WORK INSTRUCTIONS
A word-for-word copy of the whole listing is the required answer.

DATASET EXTRACT
○ ○ ○ ○ ○ ○ ○
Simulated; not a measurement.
{"formula": "ZnCr2VO6", "space_group": "P1", "property": "magnetic ground state among collinear orders", "method": {"name": "r²SCAN+U (U = 1 eV on Cr and 1 eV on V)", "program": "dft", "known_error": "On oxides and halides with a U in our tests, it told rightly whether a magnet has a net moment or is an antiferromagnet in 158 of 184, missed measured ordered moments by 0.3 μB on average, and gave an order to 10 of 11 that really have none. Its competing phases and elements may have used any of our builds. Put on one zero, their energies agreed within 0.13 meV per atom in nine of ten, but about one magnetic run in fifty ended in another state."}, "notes": ["The moments are spins alone, and a site's is that within a sphere whose radius is about 0.4 of its atom's shortest bond.", "A label such as Cr1 counts that element's sites, in the structure's order.", "In our tests on oxides, the gap in r²SCAN with a U missed measured ones by 0.5 eV on average, and was about as often too wide as too narrow."], "caution": "Some of these results are doubtful; see the notes after them.", "values": {"magnetic_order": "ferromagnetic", "kind_of_order_is_decided_in_this_method": false, "net_moment_μB_per_formula_unit": 7.0, "magnetisation_T": 0.82, "site_moments_μB": {"Cr1": 2.42, "Cr2": 2.44, "V": 0.85, "O4": -0.06}, "list_of_orders": [{"order": "parallel spins", "energy_meV_per_magnetic_atom": 0}, {"order": "spins opposed in all of the Cr2–V pairs at 2.75 Å, none of the Cr1–V pairs at 2.91 Å, none at 2.94 Å, none of the Cr1–Cr2 pairs at 3.60 Å, none at 3.66 Å and half at 3.69 Å", "energy_meV_per_magnetic_atom": 2.3}, {"order": "spins opposed in all of the Cr2–V pairs at 2.75 Å, none of the Cr1–V pairs at 2.91 Å, half at 2.94 Å, all of the Cr1–Cr2 pairs at 3.60 Å, all at 3.66 Å and half at 3.69 Å", "energy_meV_per_magnetic_atom": 3.4}]}, "structure": {"cell": {"a": 4.979, "b": 5.024, "c": 5.366, "alpha": 90.88, "beta": 117.24, "gamma": 119.24}, "sites": [["Zn", "1a", 0, 0, 0], ["Cr", "1a", 0.4422, 0.2138, 0.6467], ["Cr", "1a", 0.4506, 0.7221, 0.158], ["V", "1a", 0.0416, 0.5201, 0.5526], ["O", "1a", 0.2692, 0.9262, 0.8613], ["O", "1a", 0.274, 0.8085, 0.3874], ["O", "1a", 0.5286, 0.5985, 0.8545], ["O", "1a", 0.5962, 0.4493, 0.3812], ["O", "1a", 0.9495, 0.1252, 0.3627], ["O", "1a", 0.9512, 0.3383, 0.8604]], "relaxed_in": "r²SCAN+U (U = 1 eV on Cr and 1 eV on V)", "starting_structure": "a calculated one from the Alexandria database"}, "ground_state": {"method": "r²SCAN+U", "program": "dft", "energy_above_hull_meV_per_atom": 76}, "notes_on_the_results": {"notes": ["By their coarse meshes of k-points, the list's energies can be several meV off.", "The magnetic order is undecided, since the lowest states are too close to rank with confidence. One of them has opposed spins and no net moment, and the values are for another.", "This is the lowest state found from 34 collinear starts. The list's distances and energies, per Cr or V atom, are from rougher runs with fewer k-points, on the structure relaxed from parallel spins. With the two compared states relaxed and with the full k-points, the best other state (spins opposed in all of the Cr2–V pairs at 2.75 Å, none of Cr1–V at 2.91 Å, half at 2.94 Å, all of Cr1–Cr2 at 3.60 Å, all at 3.66 Å and half at 3.69 Å) lies 0.1 meV per Cr or V atom higher. The gap depends on the order: in r²SCAN+U and on the same k-points, another state, with opposed spins and no net moment, has a gap that is 0.30 eV wider. The list leaves out further states, from +3.6 up.", "The electrons with a U may settle in several states, and this is the lowest that a search found in this cell."]}}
the anions apart, and each hydrogen on an anion near its face. That potential, with D3's dispersion, laid the sheet on the film and set the stack's height. Then r²SCAN+rVV10 relaxed its atoms for up to about eight steps at Γ, and r²SCAN at one other k-point lined up the sheet and the film's middle by the potentials at their atoms. The insulator's edges are medians over 6 cells of the glass alone, which PET-MAD quenched and r²SCAN relaxed. They are from PBE0 with 1/ε∞ of exact exchange, in one snapshot of PET-MAD's zero-point and 300 K vibrations. The sheet is cut from the 2H crystal, as r²SCAN+rVV10 relaxes that. Its edges are the free sheet's in HSE06, each moved as spin–orbit coupling moves r²SCAN's. The code is our DFT code, but for the crystal, the spin–orbit shifts and the glass's ε∞, which are VASP's.", "check_against_measurements": {"summary": "This method failed its check, against 20 barriers for holes by photoemission on MoS₂ and WS₂ of one or more layers. A change of insulator was 1.31 eV off (root mean square), where 0.5 was allowed and predicting no change gives 1.28. The values were 1.0 eV off, and the worst, one each of TiO₂ and ZnO, 2.5 eV. Three changes of channel on silica were 0.95 eV off, against 0.57. Six conduction edges by internal photoemission were from 0.4 eV too low to 1.4 eV too high. These figures are from before hydrogen was tethered to the anions in the melt. The channel's gap, which the barrier for electrons subtracts, is unchecked, as are the density, the permittivity and the bonds.", "properties": {}},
○ ○ ○ ○ ○ ○ ○
SOLUTION TO THE EXERCISE
Simulated; not a measurement.
{"formula": "ZnCr2VO6", "space_group": "P1", "property": "magnetic ground state among collinear orders", "method": {"name": "r²SCAN+U (U = 1 eV on Cr and 1 eV on V)", "program": "dft", "known_error": "On oxides and halides with a U in our tests, it told rightly whether a magnet has a net moment or is an antiferromagnet in 158 of 184, missed measured ordered moments by 0.3 μB on average, and gave an order to 10 of 11 that really have none. Its competing phases and elements may have used any of our builds. Put on one zero, their energies agreed within 0.13 meV per atom in nine of ten, but about one magnetic run in fifty ended in another state."}, "notes": ["The moments are spins alone, and a site's is that within a sphere whose radius is about 0.4 of its atom's shortest bond.", "A label such as Cr1 counts that element's sites, in the structure's order.", "In our tests on oxides, the gap in r²SCAN with a U missed measured ones by 0.5 eV on average, and was about as often too wide as too narrow."], "caution": "Some of these results are doubtful; see the notes after them.", "values": {"magnetic_order": "ferromagnetic", "kind_of_order_is_decided_in_this_method": false, "net_moment_μB_per_formula_unit": 7.0, "magnetisation_T": 0.82, "site_moments_μB": {"Cr1": 2.42, "Cr2": 2.44, "V": 0.85, "O4": -0.06}, "list_of_orders": [{"order": "parallel spins", "energy_meV_per_magnetic_atom": 0}, {"order": "spins opposed in all of the Cr2–V pairs at 2.75 Å, none of the Cr1–V pairs at 2.91 Å, none at 2.94 Å, none of the Cr1–Cr2 pairs at 3.60 Å, none at 3.66 Å and half at 3.69 Å", "energy_meV_per_magnetic_atom": 2.3}, {"order": "spins opposed in all of the Cr2–V pairs at 2.75 Å, none of the Cr1–V pairs at 2.91 Å, half at 2.94 Å, all of the Cr1–Cr2 pairs at 3.60 Å, all at 3.66 Å and half at 3.69 Å", "energy_meV_per_magnetic_atom": 3.4}]}, "structure": {"cell": {"a": 4.979, "b": 5.024, "c": 5.366, "alpha": 90.88, "beta": 117.24, "gamma": 119.24}, "sites": [["Zn", "1a", 0, 0, 0], ["Cr", "1a", 0.4422, 0.2138, 0.6467], ["Cr", "1a", 0.4506, 0.7221, 0.158], ["V", "1a", 0.0416, 0.5201, 0.5526], ["O", "1a", 0.2692, 0.9262, 0.8613], ["O", "1a", 0.274, 0.8085, 0.3874], ["O", "1a", 0.5286, 0.5985, 0.8545], ["O", "1a", 0.5962, 0.4493, 0.3812], ["O", "1a", 0.9495, 0.1252, 0.3627], ["O", "1a", 0.9512, 0.3383, 0.8604]], "relaxed_in": "r²SCAN+U (U = 1 eV on Cr and 1 eV on V)", "starting_structure": "a calculated one from the Alexandria database"}, "ground_state": {"method": "r²SCAN+U", "program": "dft", "energy_above_hull_meV_per_atom": 76}, "notes_on_the_results": {"notes": ["By their coarse meshes of k-points, the list's energies can be several meV off.", "The magnetic order is undecided, since the lowest states are too close to rank with confidence. One of them has opposed spins and no net moment, and the values are for another.", "This is the lowest state found from 34 collinear starts. The list's distances and energies, per Cr or V atom, are from rougher runs with fewer k-points, on the structure relaxed from parallel spins. With the two compared states relaxed and with the full k-points, the best other state (spins opposed in all of the Cr2–V pairs at 2.75 Å, none of Cr1–V at 2.91 Å, half at 2.94 Å, all of Cr1–Cr2 at 3.60 Å, all at 3.66 Å and half at 3.69 Å) lies 0.1 meV per Cr or V atom higher. The gap depends on the order: in r²SCAN+U and on the same k-points, another state, with opposed spins and no net moment, has a gap that is 0.30 eV wider. The list leaves out further states, from +3.6 up.", "The electrons with a U may settle in several states, and this is the lowest that a search found in this cell."]}}
the anions apart, and each hydrogen on an anion near its face. That potential, with D3's dispersion, laid the sheet on the film and set the stack's height. Then r²SCAN+rVV10 relaxed its atoms for up to about eight steps at Γ, and r²SCAN at one other k-point lined up the sheet and the film's middle by the potentials at their atoms. The insulator's edges are medians over 6 cells of the glass alone, which PET-MAD quenched and r²SCAN relaxed. They are from PBE0 with 1/ε∞ of exact exchange, in one snapshot of PET-MAD's zero-point and 300 K vibrations. The sheet is cut from the 2H crystal, as r²SCAN+rVV10 relaxes that. Its edges are the free sheet's in HSE06, each moved as spin–orbit coupling moves r²SCAN's. The code is our DFT code, but for the crystal, the spin–orbit shifts and the glass's ε∞, which are VASP's.", "check_against_measurements": {"summary": "This method failed its check, against 20 barriers for holes by photoemission on MoS₂ and WS₂ of one or more layers. A change of insulator was 1.31 eV off (root mean square), where 0.5 was allowed and predicting no change gives 1.28. The values were 1.0 eV off, and the worst, one each of TiO₂ and ZnO, 2.5 eV. Three changes of channel on silica were 0.95 eV off, against 0.57. Six conduction edges by internal photoemission were from 0.4 eV too low to 1.4 eV too high. These figures are from before hydrogen was tethered to the anions in the melt. The channel's gap, which the barrier for electrons subtracts, is unchecked, as are the density, the permittivity and the bonds.", "properties": {}},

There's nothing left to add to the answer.